I remember reading about when the teenage atheist Adrian Plass was engaging a young priest in debate about Jesus just for the fun of bating him. The only time Adrian Plass ever found the priest’s words persuasive was when, in despair, the priest stopped arguing and shouted “I don’t care! I just love him.”

If I am honest, at the Holy Spirit evening I didn’t need God to prove anything. He has already revealed enough of himself to me and I ought to be satisfied. My duty and my joy should now be to share what I know. Not what I’ve read but what I’ve got to admit I know for myself.

I don’t believe I’m alone in wanting something more concrete that I can experience and show to other people. But if my testimony relies on personal relationship, to wait for more is to wait for God to perform tricks. Meanwhile, until he will perform them, I am effectively denying that I know him. I don’t require any of my other relationships to provide this kind of evidence.

Therefore I have to say to anyone else who knows exactly where I’m coming from: what are you waiting for? Tricks? A physical manifestation? Are you holding back until you can put your finger where the nails were? Although God will certainly give you as much as you need to know him, he may not give you more than you need. Do you, like me, need to be told, “You already know me. So just get on with it lad (or lass).”

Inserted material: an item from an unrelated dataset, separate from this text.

0.9613], ["O", 0.427, 0.7369, 0.7407], ["O", 0.9273, 0.6623, 0.702], ["La", 0.9263, 0.5212, 0.8073], ["O", 0.9534, 0.8884, 0.6689], ["N", 0.6115, 0.5267, 0.5538], ["La", 0.973, 0.9369, 0.8217], ["O", 0.5968, 0.3252, 0.6084], ["O", 0.2871, 0.5923, 0.6994], ["O", 0.815, 0.4264, 0.7459], ["La", 0.09, 0.0224, 0.6182], ["O", 0.2452, 0.0068, 0.8611], ["N", 0.797, 0.1691, 0.6089], ["O", 0.7826, 0.4728, 0.8773], ["O", 0.8849, 0.8614, 0.4579], ["La", 0.3601, 0.8563, 0.8927], ["La", 0.6965, 0.8512, 0.5859], ["Si", 0.8625, 0.5392, 0.9168], ["N", 0.4539, 0.8964, 0.8128], ["O", 0.1225, 0.1547, 0.6816], ["Si", 0.9463, 0.7425, 0.6571], ["O", 0.7354, 0.6935, 0.4897], ["Si", 0.1009, 0.1181, 0.5135], ["O", 0.3658, 0.3909, 0.4593], ["O", 0.1453, 0.8316, 0.5807], ["O", 0.5316, 0.1901, 0.881], ["Si", 0.2658, 0.1894, 0.6759], ["O", 0.3792, 0.3615, 0.9831], ["N", 0.5248, 0.5153, 0.6981], ["O", 0.1293, 0.1313, 0.9839], ["O", 0.3151, 0.3986, 0.5669], ["O", 0.3224, 0.675, 0.6086], ["N", 0.5015, 0.0752, 0.4936], ["Si", 0.0431, 0.2716, 0.8074], ["O", 0.566, 0.9835, 0.9021], ["Si", 0.6392, 0.1803, 0.6232], ["O", 0.2788, 0.9866, 0.9488], ["Si", 0.8585, 0.118, 0.923], ["O", 0.6968, 0.599, 0.8168], ["La", 0.682, 0.8026, 0.9223], ["O", 0.5513, 0.0821, 0.5983], ["O", 0.4717, 0.7816, 0.9567], ["Si", 0.4133, 0.5866, 0.7285], ["O", 0.8396, 0.7042, 0.6232], ["O", 0.8093, 0.4772, 0.961], ["O", 0.6762, 0.2235, 0.7655], ["O", 0.2038, 0.6671, 0.8886], ["O", 0.8839, 0.2034, 0.7207], ["La", 0.7717, 0.0098, 0.709], ["La", 0.164, 0.1661, 0.8959], ["O", 0.7224, 0.173, 0.4653], ["Si", 0.8125, 0.2781, 0.7585], ["O", 0.8113, 0.9997, 0.7808], ["La", 0.0374, 0.3534, 0.6979], ["O", 0.6518, 0.7768, 0.7658], ["O", 0.0129, 0.3193, 0.6132], ["O", 0.0006, 0.5397, 0.4857], ["O", 0.1948, 0.0678, 0.5511], ["O", 0.645, 0.884, 0.6528], ["O", 0.0644, 0.0021, 0.4809], ["O", 0.6101, 0.2748, 0.5295], ["N", 0.1857, 0.2367, 0.4915], ["O", 0.5531, 0.1904, 0.9614], ["La", 0.4957, 0.3047, 0.7363], ["O", 0.3534, 0.1321, 0.7138], ["Si", 0.6584, 0.3857, 0.5625], ["Si", 0.4643, 0.2915, 0.8525], ["O", 0.7284, 0.0551, 0.5349], ["O", 0.2162, 0.5181, 0.9548], ["O", 0.4462, 0.222, 0.8051], ["N", 0.7498, 0.0402, 0.9536]]}, "definitions": "The barrier for holes is the channel's valence edge less the insulator's, and that for electrons is the insulator's conduction edge less the channel's. By our own rule, the glass's valence edge passes over one filled level for every 20 anions, which in oxides usually puts it 0.2 to 0.7 eV under the highest, and with nitrogen 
["Our DFT code then relaxed the perfect cell and nine of the defect's structures in DD-RSH-CAM, on the same lattice. The perfect cell's atoms hardly moved. The valence-band top is the perfect cell's highest level, moved by DD-RSH-CAM's step from its k-point to the true top, and the gap of 1.0 eV is DD-RSH-CAM's by our DFT code. DD-RSH-CAM's share of exact exchange falls from 100% at short range to 8% at long range, which is the inverse of the crystal's electronic permittivity, and is half way between at 0.4 Å.", "A carrier is widely spread in the hybrid. In so small a cell such a hole's exchange with itself and the size correction tend to make its level too deep, and it may really be shallow. The levels beside a charge of +1 aren't settled.", "At each structure's end our DFT code searched for a lower electronic state, with the net spin free. The atoms were held in that search, so it can miss a state that is lower only once they have moved. At a charge of +1 the state that counts is that search's, with four unpaired electrons, and lies 0.30 eV below the state with two unpaired electrons from which the search began, which is part of its gain on relaxing. At a charge of −3 it found a state 3.49 eV lower, with a net moment of 4.0 μB, which isn't counted, since a carrier is in a band or a wide orbital there, which gains too much by exchange with itself in so small a cell.", "At a charge of +1 the defect was also relaxed from the structure and spin that it has in HSE06, which gave no clearly lower state that it holds tightly.", "With r²SCAN, VASP also relaxed the states that are stable or nearly so in a larger supercell, of 128 atoms whose images lie 15.7 Å apart, and corrected them likewise. That changed their energies by +0.13 eV at 0, +0.16 eV at −1 and −0.07 eV at −2. In that cell they and the perfect crystal were last relaxed with four k-points in place of one, which by itself changed their energies by up to 0.07 eV. One more state was run in that cell, but at a charge of +1, a carrier that was held in the first cell didn't stay localised there, so its energy is less sure. DD-RSH-CAM wasn't run in that cell, and its energies at those charges are given the same changes. A still larger cell might move a level by up to as much again, either way. Any other charge takes the change of the nearest one that was repeated.", "As the Fermi level rises through the gap, the defect's charge seems to go from +1 to 0, then −1, then −2. (+1/0) isn't settled, and came out 0.03 eV above the valence-band top and 0.98 eV below the conduction-band bottom. (0/−1) lies 0.45 eV above the valence-band top and 0.56 eV below the conduction-band bottom. (−1/−2) lies 0.81 eV above the valence-band top and 0.20 eV below the conduction-band bottom.", "Counting from the valence-band top, the study from r²SCAN's energies, in HSE06's gap of 1.1 eV, has (0/−1) at 0.57 eV; (−1/−2) at 1.00 eV. That puts (0/−1) 0.52 eV and (−1/−2) 0.10 eV below HSE06's conduction-band bottom.", "At a charge of +1, with four unpaired electrons and 85% of the atoms' spin on one Mn, it has 4 Ge at 2.51 to 2.61 Å, where Si had 4 Ge at 2.40 Å. At a charge of 0, with three unpaired electrons and 76% of the atoms' spin on one Mn, it has 4 Ge at 2.50 to 2.55 Å, where Si had 4 Ge at 2.40 Å. At a charge of −1, with four unpaired electrons and 88% of the atoms' spin on one Mn, it has 4 Ge at 2.47 to 2.50 Å, where Si had 4 Ge at 2.40 Å. At a charge of −2, with five unpaired electrons and 92% of the atoms' spin on one Mn, it has 4 Ge at 2.45 to 2.48 Å, where Si had 4 Ge at 2.40 Å.", "The defect's own relaxation in DD-RSH-CAM gained 0.31 eV at +3, 0.51 eV at +1, 0.14 eV at 0, 0.10 eV at −1, 0.06 eV at −2 and 0.24 eV at −3. At a charge of +1 a carrier has a wide orbital, which in so small a cell gains up to 0.14 eV too much by exchange with itself, so it may be bound that much less.", "At a charge of 0 the defect can capture an electron from the conduction-band bottom, which frees 0.56 eV. The atoms then move, by 1.6 amu^½ Å in mass-weighted distance, and give 0.11 eV to phonons, so the emission peaks at 0.45 eV. By the forces that set off that motion, the phonons' mean energy is 32 meV, and so the Huang–Rhys factor is 3.4. That makes the band 0.14 eV wide at half its height in the cold, and 0.19 eV at 300 K. The two states' parabolas cross 0.46 eV up, which is the classical barrier to capture without light. Any error in DD-RSH-CAM's gap passes into these energies. Stiff modes rule the phonons' mean energy, so the Huang–Rhys factor is a lower bound. This isn't the light of a transition within Mn's own d or f shells, which wasn't calculated. This hybrid's light, as it's calculated here, wasn't checked against measurement. In r²SCAN a larger supercell with four k-points makes the relaxation energy 57% lower. With those four the defect's level is a partly filled band, which can hide a real Jahn–Teller distortion, so that cell's value may itself be too low. Neither cell's value is known to be right. This capture's own is the first cell's, so it and the distance, Huang–Rhys factor, barrier and emission that go with it can't be trusted. The zero-phonon line doesn't depend on it.", "Where Mn has a partly filled d or f shell, its levels are less sure, since its starting structures and spins come from semilocal functionals, and a hybrid too can misplace such a shell. That near the conduction-band bottom, and at so high a charge, (−1/−2) may not lie in the gap at all, given the error of the correction for the cell's size."]}, "run_times": ["HSE06 single point, with a search for lower states, in our DFT code, 2 runs (54 atoms): 10 to 12 s each on one H200.", "HSE06 relaxation, with a search for lower states, in our DFT code, 9 runs (54 atoms): 16 to 34 s each on one H200.", "HSE06 band edges of the host in our DFT code (2 atoms): 5 s on 16 vCPUs (AMD EPYC).", "DD-RSH-CAM single point, with a search for lower states, in our DFT code, 2 runs (54 atoms): 24 to 39 s each on one H200.", "DD-RSH-CAM relaxation, with a search for lower states, in our DFT code, 10 runs (54 atoms): 18 to 42 s each on one H200.", "DD-RSH-CAM band edges of the host in our DFT code (2 atoms): 8 s on 16 vCPUs (AMD EPYC).", "HSE06 single point of a reference in our DFT code, 2 runs (2 to 29 atoms): 9 to 716 s each on 8 vCPUs (AMD EPYC).", "r²SCAN single point, with a search for lower states, in our DFT code, 4 runs (54 atoms): 42 to 120 s each on 8 vCPUs (AMD EPYC).", "r²SCAN single point of a reference in our DFT code, 2 runs (2 to 29 atoms): 2 to 75 s each on 8 vCPUs (AMD EPYC)."]}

To others who may not know him yet: as I understand, if you invite the holy Spirit he will come. And it is by the holy Spirit we come to know God. I hope you will make this choice today. He might meet you in spectacular miracles – God has been known to shout to get someone’s attention. He might meet you in a whisper or a gentle nudge. But, I believe, meet you he will, and in a way you will recognise if you want to.